Sun Dec 04, 2022
December 04, 2022

Brazil | Lula’s program: neoliberalism or developmentalism?

The PT speaks of “adopting a national strategy of fair, solidarity-based, sustainable, sovereign and creative development, seeking to overcome the neoliberal model that led the country to backwardness.” The core of this project is to increase state expenditures in supposed investments to boost Brazilian and foreign entrepreneurs, with the aim of increasing production and reindustrializing the country.


By: Júlio Anselmo

But is it possible, within the framework of capitalism, to develop the country, solve the everyday problems of working men and women, and put an end to our underdevelopment and chronic social inequalities?


Bolsonaro’s government is neoliberal, the main cause of the social and economic tragedy of the country today. What is conventionally called neoliberalism is the capitalist economic policy, promoted since the 1970s, which ranges from privatization and denationalization of the economies of peripheral countries to the requirement of a fiscal policy that limits investments in social areas, thus meaning a dismantling of public services.


All this is based on a tripod formed by a floating exchange rate, an inflation target, and a primary surplus used to guarantee the returns of capitalists through the depletion of the public budget.


The PT will not break with neoliberal logic


The PT governments in the past did not break with these neoliberal measures. Nor will they do so now. For example, one of the clearest expressions of neoliberalism in recent years is the Expenditure Ceiling Law. And Lula, while criticizing this law, reaffirms that he will respect the spending ceiling, only stating that, as he respects fiscal responsibility, he will not need to use this law.


In its previous governments, while continuing with neoliberalism, the PT tried to promote special sectors of the bourgeoisie through state incentives. This is what they call “developmentalism”.


What happened? After the “boom” in commodity prices and the exhaustion of the world economic growth cycle, the policy proved incapable of moving the country forward, generating only the “reprimarization” of the economy (focus on primary products, including the export of agricultural and mineral resources) and more dependence on imperialism. In other words, we continue to lag behind, limiting ourselves to mere commodity producers.


Even this alternation (between more or less state expenditures) corresponds to the normal functioning of capitalism.
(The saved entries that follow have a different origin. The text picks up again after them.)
First-principles data

| Crystal | Space group | System | experiment | Method | Remark | Result |
|---|---|---|---|---|---|---|
| Ta₂S₅ | Pmmn | - | - | GGA-PBE | - | theoretical density 3.929 g/cm3; ⟨dNN⟩ 2.271 Å; lattice parameter a 4.606 Å; unit-cell parameter b 14.53 Å; cell parameter along the c axis 6.598 Å; minimum distance from Ta to any other atom 2.147 Å |
| Cu₄YLi | F4̄3m | uniaxial [110] strain of -1.5% | - | GGA-PBEsol | - | theoretical density 6.633 g/cm3; ⟨dNN⟩ 2.600 Å; smallest first-neighbour distance of copper 2.431 Å; distance from Cu to its farthest first-shell neighbor 2.543 Å; avg. transverse strain εT 0.557 % |
| TiSnBa₂O₆ | P4/mmm | - | - | GGA-PBEsol | - | theoretical density 6.689 g/cm3; ⟨dNN⟩ 2.163 Å; lattice parameter a 4.062 Å; cell parameter along the c axis 8.084 Å; average distance from the Sn site to its 6 nearest neighbors 2.054 Å |
| B1 GaAs | - | - | GaAs (F-43m): density 5.32 g/cm³ (semi-insulating) | GGA-PBEsol | doubtful | theoretical density 6.431 g/cm3 |
| Al₂Li₃As₂ | C2/m | - | - | GGA-PBEsol | - | theoretical density 2.647 g/cm3; ⟨dNN⟩ 2.520 Å; lattice parameter a 15.32 Å; unit-cell parameter b 3.785 Å; cell parameter along the c axis 4.972 Å; lattice angle β of the conventional cell 102.2 degrees |
| ordered HfSi₀.₈₇₅Ge₀.₁₂₅ | C2/m | - | - | GGA-PBEsol | - | theoretical density 10.25 g/cm3; ⟨dNN⟩ 2.691 Å; unit-cell parameter b 7.719 Å; cell parameter along the c axis 8.560 Å; lattice angle β of the conventional cell 117.8 degrees; average distance from the Hf site to its 12 nearest neighbors 2.928 Å |
| Nb₂O₅ | Pmmn | - | Nb2O5 (monoclinic): density 4.6 g/cm³ | GGA-PBE | - | theoretical density 4.420 g/cm3; ⟨dNN⟩ 1.848 Å; lattice parameter a 3.832 Å; unit-cell parameter b 12.94 Å; cell parameter along the c axis 4.028 Å; minimum distance from Nb to any other atom 1.759 Å |
| ZnTi₃ | Pm3̄m | - | - | GGA-PBEsol | - | theoretical density 5.587 g/cm3; ⟨dNN⟩ 2.800 Å; lattice parameter a 3.960 Å; average distance from the Zn site to its 12 nearest neighbors 2.800 Å |
| Al4Ga3P5As2 | R3m | - | - | GGA-PBEsol | - | theoretical density 3.509 g/cm3; ⟨dNN⟩ 2.379 Å; lattice parameter a 3.904 Å; cell parameter along the c axis 66.89 Å; average distance from the Al site to its 4 nearest neighbors 2.379 Å |
| Sc₂RuLi | Fm3̄m | - | - | GGA-PBEsol | - | theoretical density 4.885 g/cm3; ⟨dNN⟩ 2.796 Å; lattice parameter a 6.456 Å; average distance from the Ru site to its 8 nearest neighbors 2.796 Å |
| InScS₃ | Cm | - | - | GGA-PBE | - | theoretical density 3.778 g/cm3; ⟨dNN⟩ 2.537 Å; lattice parameter a 13.68 Å; unit-cell parameter b 3.804 Å; cell parameter along the c axis 9.017 Å; lattice angle β of the conventional cell 106.4 degrees |
| Mg2Hg3S4Se | R3m | - | - | GGA-PBE | - | theoretical density 5.452 g/cm3; ⟨dNN⟩ 2.534 Å; lattice parameter a 4.211 Å; cell parameter along the c axis 51.02 Å; average distance from the Hg site to its 4 nearest neighbors 2.599 Å |
| wurtzite CuI | - | - | a = 4.31 Å (β (wurtzite), high-temperature phase, stable 402-440 C, high-temperature X-ray diffraction); CuI (marshite, cubic, F-43m): density 5.68 g/cm³ (specific gravity) | GGA-PBE | - | theoretical density 5.623 g/cm3; ⟨dNN⟩ 2.632 Å; lattice parameter a 4.290 Å; cell parameter along the c axis 7.058 Å; average distance from the I site to its 4 nearest neighbors 2.634 Å |
| SnAg | Pm3̄m | - | - | r²SCAN | - | theoretical density 8.519 g/cm3; ⟨dNN⟩ 3.061 Å; lattice parameter a 3.535 Å; minimum distance from Sn to any other atom 3.061 Å |
| BiTlLi₂Cl₆ | Fm3̄m | - | - | GGA-PBEsol | - | theoretical density 3.032 g/cm3; ⟨dNN⟩ 2.958 Å; lattice parameter a 11.19 Å; average distance from the Li site to its 12 nearest neighbors 3.959 Å |
| SnO | Pmn21 | - | SnO (tetragonal, P4/nmm): density 6.446 g/cm³ (273 K) | PBE+D3(BJ) | - | theoretical density 6.033 g/cm3; ⟨dNN⟩ 2.153 Å |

It is the alternation of economic cycles and the needs of capital itself. In fact, no matter how much they say the contrary, there is no contraposition between this supposed “developmentalism” of the PT and neoliberalism.


Partner of imperialism: There is no “developmentalist” bourgeoisie


Obviously, there are conflicts of interests between bourgeois sectors. But this does not mean that reality can be explained, as the PT sees it, through the struggle between a neo-liberal sector of the bourgeoisie against another supposedly developmentalist sector. Or between a financial sector against the productive sector; or, even, between the national bourgeoisie and the foreign bourgeoisie. Much less does it mean that there is some progressive sector that serves the interests of the workers against another reactionary one.


Firstly, because in the present phase the capitalist sectors are interconnected and dominated by finance capital, which dominates not only finance but also industries, the commercial sector, and the countryside. Just look at the dominance of the multi-billionaire investment funds and banks that control large industrial conglomerates. So, this division between the productive and speculative sectors is not sustainable. They are all interconnected.


Secondly, there is no national bourgeoisie opposed to the imperialist bourgeoisie. But there is a national bourgeoisie associated with imperialism. A bourgeoisie that was born tied to the international bourgeoisie, an umbilical connection. Imperialism exploits the country directly with its own companies and indirectly through its links with Brazilian companies. In such a way that liberation from imperialism presupposes the defeat of the national bourgeoisie itself.


A reactionary and parasitic bourgeoisie


And third, in Brazil the bourgeoisie became parasitic and financial before having completed several aspects of the capitalist industrial development seen in other countries. The country was built on the coattails of capitalism from the beginning, associating archaic social and productive forms with modern ones in such a way that our bourgeoisie became reactionary before it had even been progressive in any moment of history.


Therefore, the aim of the PT is, in truth, to justify its thesis of supporting and running capitalism. Thus, it tries to dissolve the real struggle (which is between the interests of the workers and the bourgeoisie) into a dispute between bourgeois sectors, leading the workers to submission to a supposed “developmentalist” bourgeois sector.


But the history of the country shows the opposite. There is no possibility of economic and social development without breaking with imperialism, without expropriating the bourgeoisie, and without taking measures of transition to socialism. That is why we say that to defeat neo-liberalism we must defeat capitalism, and confront the super-rich and the 100 largest companies that control more than 60% of the country’s Gross Domestic Product (GDP).